Saturday 5 May 2018

It's not me, it's Berkshire: Buffett says his firm's name will outlast him

It's not me, it's Berkshire: Buffett says his firm's name will outlast him

If a major company needs capital or a private firm wants to sell, Warren Buffett’s checkbook is often the one they seek out.

Will that stay the case when it’s someone else’s signature?

That was the question from several Berkshire Hathaway Inc. shareholders at the firm’s annual meeting Saturday, adding a fresh angle to the topic of succession for the 87-year-old chairman. Berkshire’s desire to utilize a cash pile that has grown to more than $100 billion makes finding large-scale deals a key issue for whoever will be the conglomerate’s next leader.
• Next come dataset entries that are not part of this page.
At the ML-HSE level, Cu3ZnO4 [No. 115] shows an electronic permittivity of 4.91. According to ML-r²SCAN, SrInTaO5 [No. 45] (remark: without LO-TO splitting) has a top optical phonon of 855 cm-1.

formula, symmetry, system, theory, remark, result
interface of KTaO3 with SrSnO3 (substrate: KNbO3(001)), -, -, an ML model of a dielectric-dependent hybrid + SOC, this method failed a lab check, hole barrier from the first layer into the second 0.46 eV
Ta2Nb2In, C2/m, -, ML-r2SCAN, -, plasma frequency 3.53 eV
La2Pd4ZnSb3, P-4m2, -, ML-r2SCAN, -, plasma frequency 3.71 eV
TcSiO4, I4_1/amd, Ni-on-Tc substitution, ML-r²SCAN with HSE06 band edges, further charges may be stable, transition level above valence band (+1/0) 0.45 eV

# Learned estimates of DFT results for known or invented materials

ML-r2SCAN+rVV10 predicts that bilayer FeOI (remark: this method failed a lab check) has a W_sep of 0.258 J m-2.

ML-r2SCAN+rVV10 with HSE06 band edges gives a tetragonal YSi₂ (001) contact to ferroelectric orthorhombic ZrO₂ (100) (remark: this method failed a lab check) an electron injection barrier of 1.18 eV.

ML-HSE06+SOC predicts that an AlAs₀.₅₆₂₅Sb₀.₄₃₇₅/Al₀.₁₂₅Ga₀.₈₇₅As₀.₃₇₅Sb₀.₆₂₅ heterostructure, coherently strained to (001)-oriented GaSb (remark: this method failed a lab check) has a ΔEc (Al₀.₁₂₅Ga₀.₈₇₅As₀.₃₇₅Sb₀.₆₂₅ relative to AlAs₀.₅₆₂₅Sb₀.₄₃₇₅) of -0.33 eV.

ML-r2SCAN+rVV10 predicts that orthorhombic calcium bismuth silver sulfide CaBiAgS₃ (Cmcm) has an average electron effective mass of 0.42 m0.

Predictions of a model fitted to DFT for possibly hypothetical materials.

amorphous H41C30Si20O9 at 2.309 g/cm³ by ML-r²SCAN (remark: a learned potential made the glass) => static dielectric constant 5.97
Ba2O3Sr (space group Immm), substitutional F on the O site (F_{O}) by ML-r²SCAN with HSE06 band edges (remark: further charges may be stable) => (+1/0) charge transition level above the VBM 3.54 eV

Estimates, from a fitted model

For each compound: ML-estimated band-gap energy [eV]; ML-estimated bulk modulus [GPa]; ML-estimated heat of formation [eV atom⁻¹]
Zn0.99Mg0.01Se, 2.71 63 -0.9
CsSc5SiS8Se2, 1.83 56 -1.9
NaEr2BrCl6, 5.99 21.6 -2.4
RbKSnS3, 2.84 17.0 -1.1
Mg2MoSeO7, 4.56 50.0 -2.2
GaP0.9Sb0.1, 1.95 83 -0.47
O0.92Bi0.08, 2.22 13.6 0.01
Tl8SnSe6 (space group Pmn21), 0.89 21.5 -0.39
Pr0.92La0.08AsS, 1.01 83 -1.8
Ca3Nd(PO4)3, 7.07 101 -3.3
Ba5(Al2S5)2, 3.86 41.3 -2.0
K0.2Li0.8CrO2, 3.08 149 -2.4
LiBa0.75Zn0.25N (space group F-43m), 1.58 59 -0.58
K4PbSe3, 1.91 17.3 -1.1
ZnCu2SnSe2.4S1.6, 1.19 65 -0.53
Sr1.9Ba0.1TiSnO6 (space group #14), 3.23 157 -3.0
Ga1.49P0.51Te0.03, 1.16 61 -0.24
Al0.88Ga0.12P, 2.47 88 -0.76
Cd8TeO7, 1.49 108 -1.2
Sr0.92Ca0.08O, 5.66 94 -3.1
Sr2Sb2S7 (space group Imma), 2.04 32.6 -1.0
Ga1.6Sb0.4Se0.15, 0.79 50 -0.14
Rb2CoSe2, 2.06 21.5 -1.0
AsPb2IO7, 3.65 51 -1.1
TaPtN3, 1.11 204 -0.27
Sb0.02In0.98SeI, 2.24 17.5 -0.60
LaMn0.92Ca0.08O3, 1.29 135 -3.0
Sc4C2.85N0.15, 0.89 130 -0.78
Ge1.2Mn0.8Bi2Se5 (space group #164), 0.59 43.3 -0.41
As0.3KO6Ta0.7Te, 3.53 73 -2.0
H6PtBr6O20, 2.65 21.2 -0.25
Ba3La3Cu6O13.98N0.02, 1.79 111 -2.2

Predictions of a model fitted to DFT for known or invented materials (not calculations).

ML-r2SCAN+rVV10 gives Cr(110) in contact with MoB2(01−12) (remark: this method failed a lab check) an interfacial work of separation of 4.06 J m⁻².
ML-r2SCAN meta-GGA gives Ti3Pt5 on InGaP2(001) an interfacial energy of 0.70 J m⁻².
ML-r2SCAN meta-GGA gives Mn9Co6Si3Ag2 (P3m1) an E_f of -0.21 eV atom⁻¹.
an ML model of a dielectric-dependent hybrid+SOC gives an Ag0.5Na0.5SbO3/Ag0.5K0.5TaO3 heterostructure on Y0.5Bi0.5ScO3(001) (remark: this method failed a lab check) a valence band offset ΔEv (positive if lower in the second layer) of 0.39 eV.
ML-r2SCAN meta-GGA gives the (100) surface of Mg3B (Pnma) a work function Φ of 3.56 eV.
ML-r2SCAN meta-GGA gives the (10-2) surface of SrCu2(SO3)2Cl2 (P21) (from the bulk band edges) an ionisation energy of 6.56 eV.
ML-RPBE gives the (21-31) surface plane of Al1 Na3 O7 Sb2 Sr2 (P-6, no. 174) a ΔE_H (RPBE) of -0.33 eV.
ML-r2SCAN+rVV10 gives LiSb5Te8 (F-43m) (remark: without LO-TO splitting) a top zone-centre optical mode of 226 cm-1.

ML-HSE06+SOC gives In0.3125Ga0.6875As/AlAs0.1875Sb0.8125 on GaSb(110) (remark: this method failed a lab check) a conduction band step from In0.3125Ga0.6875As to AlAs0.1875Sb0.8125 of 1.47 eV. ML-r2SCAN gives the point defect Va_O^{0} in monoclinic Ag2Mn3O8 (C2/m, no. 12) (O-rich regime) an energy of formation of 1.57 eV.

ML-r2SCAN+U gives Mn2FeNbO6 [R3] (at 300 K) a frequency below which heat is carried (50%) of 66 cm-1.
ML-r2SCAN+U gives triclinic ZrFeF7 [P-1] (at 300 K) a frequency below which heat is carried (50%) of 63 cm-1.
ML-DFT (r2SCAN) predicts that Rb2AgAs [Cmcm] (at 300 K) has a frequency below which heat is carried (50%) of 30 cm-1.
ML-DFT (r2SCAN) gives Hg3Zn5Se8 [Pm] (at 300 K) a frequency below which heat is carried (50%) of 29 cm-1.
ML-r2SCAN+rVV10 predicts that orthorhombic AlSr2BaP3 [Cmce] (at 300 K) has a frequency below which heat is carried (50%) of 37 cm-1.
ML-DFT (r2SCAN) gives CdBeSe2 [I-42d] (at 300 K) a frequency below which heat is carried (50%) of 33 cm-1.
ML-r2SCAN+rVV10 gives monoclinic SnZnCu2Te2Se2 [C2] (at 300 K) a frequency below which heat is carried (50%) of 31 cm-1.
ML-r2SCAN+rVV10 predicts that tetragonal ordered Hg0.5Zn0.5Te [I-42d] (at 300 K) has a frequency below which heat is carried (50%) of 19 cm-1.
Surrogate-model predictions (not simulated directly):

According to ML-DFT-r2SCAN, LaZnPtNi (F-43m) has a ħω_p of 5.20 eV.
At the ML-DFT-r2SCAN level, the AlSc7O12(21-34) surface (R-3) shows an ionization potential (IP) of 5.54 eV.
According to ML-r2SCAN with HSE06 band edges, a HfPd3/AlAs(001) Schottky contact (remark: this method failed a lab check) has an E_c − E_F at the interface of 0.92 eV.
According to ML-DFT-HSE06, NaTl2SbBr6 (R3) has a predicted bandgap energy of 3.39 eV.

Buffett downplayed any unique skill he has to drum up deals, using his inability to find recent ones as evidence. Berkshire often makes large investments in times of panic, when its stable capital, and not the Buffett name, is the allure, he argued.

“The reputation belongs to Berkshire now,” Buffett said at the meeting in Omaha, Nebraska. “We are the first call and will continue to be the first call.”
Charlie Munger, Buffett’s 94-year-old vice chairman, said already most acquisitions are coming from the chiefs of the company’s operating subsidiaries, not he and Buffett.